Department Counsel's argument about the general factor concerning likelihood of recurrence also is persuasive. Given the record evidence in this case, there is no discernable basis for the Administrative Judge to conclude in summary fashion that "under the circumstances of this case, the probability that the Applicant will fail to file his taxes in a timely fashion are virtually nil." The Judge's conclusion is untenable given: (i) Applicant's history of making various legally unacceptable excuses for not filing his tax returns for years, (ii) Applicant's failure to meet deadlines he set for himself to resolve his tax return problems, and (iii) Applicant's failure to file his federal tax returns before the 1998 expiration of the extensions of time he requested from the Internal Revenue Service.

Conclusion

Department Counsel has met its burden of appeal of demonstrating harmful error below. Considering the record as a whole, correction of the Administrative Judge's errors warrants reversal. Accordingly, pursuant to Item 33.c. of the Additional Procedural Guidance, the Board reverses the Administrative Judge's May 26, 2000 decision.

Signed: Emilio Jaksetic

Emilio Jaksetic

Administrative Judge

Chairman, Appeal Board

Signed: Michael Y. Ra'anan

Michael Y. Ra'anan

Administrative Judge

Member, Appeal Board

Signed: Jeffrey D. Billett

Jeffrey D. Billett

Administrative Judge

Member, Appeal Board

1. Applicant's argument about the significance of Department Counsel's statements at the hearing is more persuasive than Department Counsel's argument on this point.

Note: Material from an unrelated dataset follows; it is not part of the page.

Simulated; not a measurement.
{"formula": "RbNbBr6", "space_group": "F-43m", "property": "band gap", "method": {"name": "HSE06, without phonons or spin–orbit coupling, but for the values that name the coupling", "program": "dft", "known_error": "We have no test on such crystals, and in our tests on other compounds of early transition metals HSE06 was usually wider than the measured gap, mostly an edge of absorption, by 0.4 to 1.0 eV."}, "caution": "The crystal's structure or ground state is in some doubt; see the notes after the results.", "values": {"band_gap_eV": 2.21, "gap_type": "indirect, but nearly direct", "valence_top_at": "Γ", "conduction_bottom_at": "X", "least_direct_gap_eV": 2.22, "least_direct_gap_at": "X", "band_gap_with_spin_orbit_eV": 2.12}, "structure": {"cell": {"a": 10.413}, "sites": [["Rb", "4a", 0, 0, 0], ["Nb", "4c", 0.25, 0.25, 0.25], ["Br", "24g", 0.0073, 0.25, 0.25]], "relaxed_in": "r²SCAN+rVV10", "starting_structure": "a calculated one, made by putting other elements into a structure from the Materials Project or the Crystallography Open Database and relaxing it with the learned potential PET-OMat"}, "ground_state": {"method": "r²SCAN+rVV10", "program": "dft", "energy_above_hull_meV_per_atom": 30, "band_gap_eV": 1.53, "magnetic_order": "none"}, "notes_on_the_results": {"notes": ["The gap with spin–orbit coupling is HSE06's, less the 0.09 eV that the coupling takes from the gap in r²SCAN on this structure.", "The remaining notes are on the crystal's structure and ground state.", "The crystal lies 30 meV per atom above another structure of this formula, one built by analogy with a form of RbNbCl₆, in space group C2/c."]}, "run_times": {"this_property": ["HSE06 single point with band energies (8 atoms, 3×3×3 k-mesh, bands at 3 k-points): 16 s on 16 vCPUs (Intel Xeon).", "r²SCAN single point, 2 runs (8 atoms): 4 s (3×3×3 k-mesh) and 6 s (5×5×5 k-mesh) on 4 vCPUs (AMD EPYC).", "r²SCAN single point with band energies, 2 runs (8 atoms, 3×3×3 k-mesh): 5 s (bands at 6 k-points) and 8 s (bands at 21 k-points) on 4 vCPUs (AMD EPYC).", "r²SCAN+SOC single point with band energies (8 atoms, 3×3×3 k-mesh, with a search for the band edges over many further k-points): 13 s on 16 vCPUs (Intel Xeon).", "Together these used 9.3 vCPU-minutes.", "Of these, the runs added for a study of the band edges with spin–orbit coupling (methods run: r²SCAN, r²SCAN+SOC) used 5.0 vCPU-minutes.", "A calculation may also rest on runs that weren't added for it."]}}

2. When reviewing an Administrative Judge's credibility determination, the Board is not compelled to accept the Judge's conclusion that a witness' explanation is credible. See, e.g., ISCR Case No. 99-0435 (September 22, 2000) at p. 3. As the Supreme Court has noted, "factors other than demeanor and inflection go into the decision whether or not to believe a witness." Anderson v. City of Bessemer, 470 U.S. 564, 575 (1985).

3. Applicant's car accident analogy (Reply Brief at p. 10) is distinguishable and not persuasive. Applicant's excuses for not filing his tax returns did not involve circumstances that were totally out of his control; nor did those excuses reflect reasonable alternatives to actions Applicant could have taken to deal with his tax return problems. See footnote 4 of this decision.

4. See In re Craddock, 149 F.3d 1249, 1254-1257 (10th Cir. 1998)(in case involving civil penalties for late filing of federal tax returns, court discussed various federal decisions that rejected as defenses various excuses identical or similar to those Applicant used to explain his failure to file his tax returns for so many years).